REQUIREMENT: A single figure is the whole answer: the number of lines in the entries that contain "geometry".

EXCERPTED RECORDS:
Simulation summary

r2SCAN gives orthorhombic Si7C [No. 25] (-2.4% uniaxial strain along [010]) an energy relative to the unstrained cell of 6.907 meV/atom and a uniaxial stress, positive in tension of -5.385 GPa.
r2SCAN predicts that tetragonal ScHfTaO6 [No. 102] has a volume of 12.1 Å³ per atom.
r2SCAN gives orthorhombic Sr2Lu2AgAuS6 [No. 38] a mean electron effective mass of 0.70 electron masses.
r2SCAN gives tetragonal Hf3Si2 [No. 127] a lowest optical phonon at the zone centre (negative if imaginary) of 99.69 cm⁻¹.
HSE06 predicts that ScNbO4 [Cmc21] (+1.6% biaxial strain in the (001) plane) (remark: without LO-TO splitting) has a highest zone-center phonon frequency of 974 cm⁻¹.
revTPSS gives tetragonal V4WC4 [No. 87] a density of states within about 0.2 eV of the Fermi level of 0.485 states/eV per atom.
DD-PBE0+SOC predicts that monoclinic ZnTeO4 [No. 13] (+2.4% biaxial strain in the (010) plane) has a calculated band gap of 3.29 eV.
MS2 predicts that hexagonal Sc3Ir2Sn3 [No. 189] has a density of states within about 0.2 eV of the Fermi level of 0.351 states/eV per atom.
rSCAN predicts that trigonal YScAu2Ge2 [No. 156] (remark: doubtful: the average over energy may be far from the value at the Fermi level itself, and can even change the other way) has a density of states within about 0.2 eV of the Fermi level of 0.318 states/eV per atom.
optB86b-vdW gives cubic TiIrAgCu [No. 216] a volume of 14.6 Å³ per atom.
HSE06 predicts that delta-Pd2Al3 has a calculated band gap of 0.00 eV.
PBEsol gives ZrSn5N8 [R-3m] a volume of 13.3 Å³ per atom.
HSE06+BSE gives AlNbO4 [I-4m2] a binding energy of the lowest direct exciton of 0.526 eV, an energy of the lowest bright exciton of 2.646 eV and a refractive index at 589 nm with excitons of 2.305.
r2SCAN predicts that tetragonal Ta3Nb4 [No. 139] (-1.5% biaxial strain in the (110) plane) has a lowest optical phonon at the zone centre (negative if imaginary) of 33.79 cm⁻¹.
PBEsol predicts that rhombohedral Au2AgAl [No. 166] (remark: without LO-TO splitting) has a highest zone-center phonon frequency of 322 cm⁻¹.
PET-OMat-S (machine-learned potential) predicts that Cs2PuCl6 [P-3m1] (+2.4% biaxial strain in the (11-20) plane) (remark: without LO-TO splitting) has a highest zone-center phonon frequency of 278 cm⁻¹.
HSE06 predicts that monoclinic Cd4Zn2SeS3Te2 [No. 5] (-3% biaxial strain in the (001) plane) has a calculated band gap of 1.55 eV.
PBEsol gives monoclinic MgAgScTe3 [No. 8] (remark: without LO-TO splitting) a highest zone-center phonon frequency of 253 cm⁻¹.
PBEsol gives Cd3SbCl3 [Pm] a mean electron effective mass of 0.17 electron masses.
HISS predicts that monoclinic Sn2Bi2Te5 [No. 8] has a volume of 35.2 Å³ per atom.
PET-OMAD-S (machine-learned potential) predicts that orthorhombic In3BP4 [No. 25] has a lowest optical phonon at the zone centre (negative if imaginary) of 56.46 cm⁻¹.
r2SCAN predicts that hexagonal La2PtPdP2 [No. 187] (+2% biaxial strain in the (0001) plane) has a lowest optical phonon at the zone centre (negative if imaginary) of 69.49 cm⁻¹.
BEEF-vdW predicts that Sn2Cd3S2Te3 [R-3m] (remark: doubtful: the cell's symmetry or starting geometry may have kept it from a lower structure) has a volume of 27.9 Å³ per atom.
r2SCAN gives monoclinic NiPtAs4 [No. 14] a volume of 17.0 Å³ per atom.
* * *
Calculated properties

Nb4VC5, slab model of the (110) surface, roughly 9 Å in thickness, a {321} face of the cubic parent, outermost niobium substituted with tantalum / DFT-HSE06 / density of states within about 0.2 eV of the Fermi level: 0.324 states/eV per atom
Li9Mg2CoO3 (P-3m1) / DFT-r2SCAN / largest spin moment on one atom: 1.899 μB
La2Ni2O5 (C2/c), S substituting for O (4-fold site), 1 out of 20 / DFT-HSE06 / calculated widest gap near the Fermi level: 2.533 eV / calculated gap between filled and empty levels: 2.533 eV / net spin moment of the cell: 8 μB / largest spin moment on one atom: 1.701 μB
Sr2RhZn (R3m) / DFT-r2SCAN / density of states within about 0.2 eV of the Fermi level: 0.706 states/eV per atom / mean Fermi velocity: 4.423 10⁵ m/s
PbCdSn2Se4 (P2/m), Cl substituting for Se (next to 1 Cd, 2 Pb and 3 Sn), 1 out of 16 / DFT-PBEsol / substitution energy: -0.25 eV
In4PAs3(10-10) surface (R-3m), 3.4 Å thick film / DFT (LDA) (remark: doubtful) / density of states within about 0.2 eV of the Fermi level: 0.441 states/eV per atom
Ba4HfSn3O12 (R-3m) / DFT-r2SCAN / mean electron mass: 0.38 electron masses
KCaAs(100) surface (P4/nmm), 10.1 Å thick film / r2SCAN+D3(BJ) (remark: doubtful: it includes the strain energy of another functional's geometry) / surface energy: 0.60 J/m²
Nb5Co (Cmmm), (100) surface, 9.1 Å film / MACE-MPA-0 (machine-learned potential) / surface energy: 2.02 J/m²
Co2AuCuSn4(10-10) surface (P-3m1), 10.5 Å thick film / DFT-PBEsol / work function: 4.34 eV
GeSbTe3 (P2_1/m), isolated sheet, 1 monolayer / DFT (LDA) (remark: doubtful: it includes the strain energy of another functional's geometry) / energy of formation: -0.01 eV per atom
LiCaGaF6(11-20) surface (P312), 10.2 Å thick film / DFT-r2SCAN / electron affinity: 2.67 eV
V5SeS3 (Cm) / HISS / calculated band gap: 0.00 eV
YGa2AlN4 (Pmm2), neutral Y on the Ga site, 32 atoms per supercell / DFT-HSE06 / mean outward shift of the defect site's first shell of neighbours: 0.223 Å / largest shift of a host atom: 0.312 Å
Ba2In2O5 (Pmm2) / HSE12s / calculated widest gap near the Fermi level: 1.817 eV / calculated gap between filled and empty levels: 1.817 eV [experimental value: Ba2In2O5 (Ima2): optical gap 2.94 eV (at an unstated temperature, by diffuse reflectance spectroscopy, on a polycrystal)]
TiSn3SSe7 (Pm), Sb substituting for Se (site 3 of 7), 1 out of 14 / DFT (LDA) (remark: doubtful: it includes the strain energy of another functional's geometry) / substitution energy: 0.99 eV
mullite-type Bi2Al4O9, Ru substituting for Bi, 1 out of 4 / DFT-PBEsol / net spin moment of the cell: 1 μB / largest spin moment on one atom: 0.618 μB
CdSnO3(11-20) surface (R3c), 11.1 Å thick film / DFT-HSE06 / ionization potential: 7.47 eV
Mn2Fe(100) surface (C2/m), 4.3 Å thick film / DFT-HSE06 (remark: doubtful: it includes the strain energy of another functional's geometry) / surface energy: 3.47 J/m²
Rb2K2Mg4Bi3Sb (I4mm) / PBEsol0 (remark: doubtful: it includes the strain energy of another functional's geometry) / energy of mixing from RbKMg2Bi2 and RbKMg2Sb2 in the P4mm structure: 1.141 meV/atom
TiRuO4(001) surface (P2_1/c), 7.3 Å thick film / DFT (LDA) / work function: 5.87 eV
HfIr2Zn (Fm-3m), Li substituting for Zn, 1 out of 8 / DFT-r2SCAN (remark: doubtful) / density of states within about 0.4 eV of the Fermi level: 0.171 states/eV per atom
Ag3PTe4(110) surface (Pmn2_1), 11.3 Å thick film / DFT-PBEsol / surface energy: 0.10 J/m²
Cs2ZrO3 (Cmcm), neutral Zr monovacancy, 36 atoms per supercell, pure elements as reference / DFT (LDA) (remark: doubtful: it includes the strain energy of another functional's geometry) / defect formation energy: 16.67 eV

EXERCISE ANSWER: 7